_PROBLEM DESCRIPTION_: Quote the whole listing verbatim.

_SOURCE DATA_:
=== Section Start ===
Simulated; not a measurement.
{"formula": "ZrC", "space_group": "Fm-3m", "property": "relaxed structure and ground state", "method": {"name": "r²SCANh", "program": "dft", "in_general": "The crystal is relaxed with density functional theory in a plane-wave PAW code, using r²SCANh, a hybrid of r²SCAN with a tenth of exact exchange, with spin. DFT starts from a learned potential's guess (PET-MAD or PET-OMat) where that lies near the starting structure, and from the starting structure too where the guess goes far. A few collinear magnetic orders are tried wherever a moment survives, and the relaxation keeps the starting symmetry unless such an order lowers it. All this is at 0 K, for perfectly ordered crystals, without zero-point energy, spin–orbit coupling, a Hubbard U or long-range dispersion forces. Here r²SCAN relaxes each crystal first and searches its magnetic orders. r²SCANh then relaxes it again on a coarser k-mesh, and its energy is corrected to the usual mesh by the change that r²SCAN shows between the two. That leaves an error of about 2 meV per atom in an insulator, and up to 20 in a metal. Where both functionals give a crystal no moments and a gap of over 0.15 eV, and r²SCAN shows that the coarser mesh displaces its structure, that is corrected in the same way."}, "notes": ["r²SCANh began from r²SCAN's result, and ran on a coarser k-mesh. Its energy is corrected to the usual mesh by the change that r²SCAN shows between the two, which in a metal leaves it uncertain by 5 to 20 meV per atom."], "values": {"volume_Å3_per_atom": 13.02, "density_g_per_cm3": 6.58, "formation_energy_eV_per_atom": -1.027, "band_gap_eV": 0.0, "magnetic_order": "none"}, "structure": {"cell": {"a": 4.706}, "sites": [["Zr", "4a", 0, 0, 0], ["C", "4b", 0.5, 0.5, 0.5]], "relaxed_in": "r²SCANh", "starting_structure": "a measured one from the Crystallography Open Database", "before_relaxation": {"space_group": "Fm-3m", "cell": {"a": 4.7}, "sites": [["Zr", "4a", 0, 0, 0], ["C", "4b", 0.5, 0.5, 0.5]]}}, "measured": ["Measured at 298 K: a = 4.700 Å (Journal of Solid State Chemistry, 2012; COD 1562921). The relaxed volume is 0.4% larger."], "notes_on_the_results": {"notes": ["Relaxed ZrC: space group Fm-3m, 2 atoms in the primitive cell, 13.02 Å³ per atom, 6.58 g/cm³", "Neighbours: Zr has 6 C at 2.35 Å and 12 Zr at 3.33 Å [ZrC₆ octahedron]. C has 6 Zr at 2.35 Å.", "Formation energy: −1.027 eV per atom, from ω-Zr (space group P6/mmm; r²SCANh puts this form 13 meV per atom lower than hcp Zr) and graphite (space group P6_3/mmc).", "Magnetism: no moments. No lower state with moments came from a search in r²SCAN.", "r²SCAN had relaxed the crystal to 13.07 Å³ per atom.", "Band gap (r²SCANh): none, so it is a metal."]}, "run_times": {"this_calculation": ["r²SCAN single point, 6 runs (2 atoms): from 1 s (2,000 k-points, light settings) to 3 s (2,000 k-points, spin-polarised, light settings) on 4 vCPUs (Intel Xeon), summing to 11 s.", "r²SCAN relaxation, 2 runs (2 atoms, 4 steps): 6 s (15×15×15 k-mesh) and 6 s (20×20×20 k-mesh) on 4 vCPUs (Intel Xeon).", "r²SCANh relaxation (2 atoms, 12×12×12 k-mesh, 4 steps): 80 s on 16 vCPUs (Intel Xeon).", "Together these used 23 vCPU-minutes."]}}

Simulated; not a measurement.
{"formula": "NpMo2O6", "space_group": "P4_2/mnm", "property": "Bader charges", "method": {"name": "r²SCAN+U (U = 1 eV on Np and 2.7 eV on Mo), with Bader's analysis of the density", "program": "our DFT code", "known_error": "In our tests on over 100 crystals, our DFT code's and VASP's mean charges of an element differed by 0.01 e in the median, and by about 0.3 e at most, in perchlorates, where our DFT code's match a calculation with all the electrons."}, "notes": ["A Bader charge is not an oxidation state: in a salt it's usually smaller, and in an alloy it also counts how the atoms share the space.", "Our own script averages the atoms' charges, and gives any maximum of the density on a bond between two like atoms of a non-metal or metalloid to those atoms.", "Electrons between the atoms, as in an electride, count as an atom's unless the density has a maximum there.", "The values leave out spin–orbit coupling.", "The remaining notes are on the crystal's structure and ground state.", "The ground state's moments on neptunium are the spins alone, without the orbital moments that spin–orbit coupling brings. The real moments on neptunium, and their order, may be quite different, or they may vanish.", "r²SCAN+U can choose the wrong magnetic order, or give one to a crystal that really has none."], "caution": "The crystal's structure or ground state is in some doubt; see the notes after the results.", "structure": {"cell": {"a": 4.846, "c": 9.778}, "sites": [["Np", "2a", 0, 0, 0], ["Mo", "4e", 0, 0, 0.3325], ["O", "4f", 0.3165, 0.3165, 0], ["O", "8j", 0.2991, 0.2991, 0.327]], "relaxed_in": "r²SCAN+U (U = 1 eV on Np and 2.7 eV on Mo)", "starting_structure": "a calculated one from the Alexandria database"}, "values": {"mean_charges_e": {"Np": 2.65, "Mo": 2.25, "O": -1.19}, "mean_basin_volumes_Å3": {"Np": 15.5, "Mo": 11.4, "O": 12.8}}, "ground_state": {"method": "r²SCAN+U", "program": "our DFT code", "energy_above_hull_meV_per_atom": 106, "magnetic_order": "ferromagnetic"}, "notes_on_the_results": {"notes": ["The remaining notes are on the crystal's structure and ground state.", "A U works against bonds between atoms of Mo or W, and favours moments in their place. In this crystal, atoms of Mo or W have moments, and their polyhedra share edges or faces. Not all such neighbours really bond. But if these do, their moments, their couplings and the gap may be false, and a form with shorter bonds may be more stable. An oxide may also seem much more stable than it is: of 36 with such moments, the U lowered the energy above the hull in 28, and by over 100 meV per atom in 11.", "The crystal comes out as a metal with its U, which suits insulators: a U favours moments, and an order of charges or orbitals that would open a gap can be missed."]}, "run_times": {"this_property": ["Our DFT code, r²SCAN+U single point with Bader charges (18 atoms, 384 k-points, spin-polarised): 23 s on 16 vCPUs (AMD EPYC)."]}}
=== Section End ===
_RESULT OF THIS TASK_:
Simulated; not a measurement.
{"formula": "ZrC", "space_group": "Fm-3m", "property": "relaxed structure and ground state", "method": {"name": "r²SCANh", "program": "dft", "in_general": "The crystal is relaxed with density functional theory in a plane-wave PAW code, using r²SCANh, a hybrid of r²SCAN with a tenth of exact exchange, with spin. DFT starts from a learned potential's guess (PET-MAD or PET-OMat) where that lies near the starting structure, and from the starting structure too where the guess goes far. A few collinear magnetic orders are tried wherever a moment survives, and the relaxation keeps the starting symmetry unless such an order lowers it. All this is at 0 K, for perfectly ordered crystals, without zero-point energy, spin–orbit coupling, a Hubbard U or long-range dispersion forces. Here r²SCAN relaxes each crystal first and searches its magnetic orders. r²SCANh then relaxes it again on a coarser k-mesh, and its energy is corrected to the usual mesh by the change that r²SCAN shows between the two. That leaves an error of about 2 meV per atom in an insulator, and up to 20 in a metal. Where both functionals give a crystal no moments and a gap of over 0.15 eV, and r²SCAN shows that the coarser mesh displaces its structure, that is corrected in the same way."}, "notes": ["r²SCANh began from r²SCAN's result, and ran on a coarser k-mesh. Its energy is corrected to the usual mesh by the change that r²SCAN shows between the two, which in a metal leaves it uncertain by 5 to 20 meV per atom."], "values": {"volume_Å3_per_atom": 13.02, "density_g_per_cm3": 6.58, "formation_energy_eV_per_atom": -1.027, "band_gap_eV": 0.0, "magnetic_order": "none"}, "structure": {"cell": {"a": 4.706}, "sites": [["Zr", "4a", 0, 0, 0], ["C", "4b", 0.5, 0.5, 0.5]], "relaxed_in": "r²SCANh", "starting_structure": "a measured one from the Crystallography Open Database", "before_relaxation": {"space_group": "Fm-3m", "cell": {"a": 4.7}, "sites": [["Zr", "4a", 0, 0, 0], ["C", "4b", 0.5, 0.5, 0.5]]}}, "measured": ["Measured at 298 K: a = 4.700 Å (Journal of Solid State Chemistry, 2012; COD 1562921). The relaxed volume is 0.4% larger."], "notes_on_the_results": {"notes": ["Relaxed ZrC: space group Fm-3m, 2 atoms in the primitive cell, 13.02 Å³ per atom, 6.58 g/cm³", "Neighbours: Zr has 6 C at 2.35 Å and 12 Zr at 3.33 Å [ZrC₆ octahedron]. C has 6 Zr at 2.35 Å.", "Formation energy: −1.027 eV per atom, from ω-Zr (space group P6/mmm; r²SCANh puts this form 13 meV per atom lower than hcp Zr) and graphite (space group P6_3/mmc).", "Magnetism: no moments. No lower state with moments came from a search in r²SCAN.", "r²SCAN had relaxed the crystal to 13.07 Å³ per atom.", "Band gap (r²SCANh): none, so it is a metal."]}, "run_times": {"this_calculation": ["r²SCAN single point, 6 runs (2 atoms): from 1 s (2,000 k-points, light settings) to 3 s (2,000 k-points, spin-polarised, light settings) on 4 vCPUs (Intel Xeon), summing to 11 s.", "r²SCAN relaxation, 2 runs (2 atoms, 4 steps): 6 s (15×15×15 k-mesh) and 6 s (20×20×20 k-mesh) on 4 vCPUs (Intel Xeon).", "r²SCANh relaxation (2 atoms, 12×12×12 k-mesh, 4 steps): 80 s on 16 vCPUs (Intel Xeon).", "Together these used 23 vCPU-minutes."]}}

Simulated; not a measurement.
{"formula": "NpMo2O6", "space_group": "P4_2/mnm", "property": "Bader charges", "method": {"name": "r²SCAN+U (U = 1 eV on Np and 2.7 eV on Mo), with Bader's analysis of the density", "program": "our DFT code", "known_error": "In our tests on over 100 crystals, our DFT code's and VASP's mean charges of an element differed by 0.01 e in the median, and by about 0.3 e at most, in perchlorates, where our DFT code's match a calculation with all the electrons."}, "notes": ["A Bader charge is not an oxidation state: in a salt it's usually smaller, and in an alloy it also counts how the atoms share the space.", "Our own script averages the atoms' charges, and gives any maximum of the density on a bond between two like atoms of a non-metal or metalloid to those atoms.", "Electrons between the atoms, as in an electride, count as an atom's unless the density has a maximum there.", "The values leave out spin–orbit coupling.", "The remaining notes are on the crystal's structure and ground state.", "The ground state's moments on neptunium are the spins alone, without the orbital moments that spin–orbit coupling brings. The real moments on neptunium, and their order, may be quite different, or they may vanish.", "r²SCAN+U can choose the wrong magnetic order, or give one to a crystal that really has none."], "caution": "The crystal's structure or ground state is in some doubt; see the notes after the results.", "structure": {"cell": {"a": 4.846, "c": 9.778}, "sites": [["Np", "2a", 0, 0, 0], ["Mo", "4e", 0, 0, 0.3325], ["O", "4f", 0.3165, 0.3165, 0], ["O", "8j", 0.2991, 0.2991, 0.327]], "relaxed_in": "r²SCAN+U (U = 1 eV on Np and 2.7 eV on Mo)", "starting_structure": "a calculated one from the Alexandria database"}, "values": {"mean_charges_e": {"Np": 2.65, "Mo": 2.25, "O": -1.19}, "mean_basin_volumes_Å3": {"Np": 15.5, "Mo": 11.4, "O": 12.8}}, "ground_state": {"method": "r²SCAN+U", "program": "our DFT code", "energy_above_hull_meV_per_atom": 106, "magnetic_order": "ferromagnetic"}, "notes_on_the_results": {"notes": ["The remaining notes are on the crystal's structure and ground state.", "A U works against bonds between atoms of Mo or W, and favours moments in their place. In this crystal, atoms of Mo or W have moments, and their polyhedra share edges or faces. Not all such neighbours really bond. But if these do, their moments, their couplings and the gap may be false, and a form with shorter bonds may be more stable. An oxide may also seem much more stable than it is: of 36 with such moments, the U lowered the energy above the hull in 28, and by over 100 meV per atom in 11.", "The crystal comes out as a metal with its U, which suits insulators: a U favours moments, and an order of charges or orbitals that would open a gap can be missed."]}, "run_times": {"this_property": ["Our DFT code, r²SCAN+U single point with Bader charges (18 atoms, 384 k-points, spin-polarised): 23 s on 16 vCPUs (AMD EPYC)."]}}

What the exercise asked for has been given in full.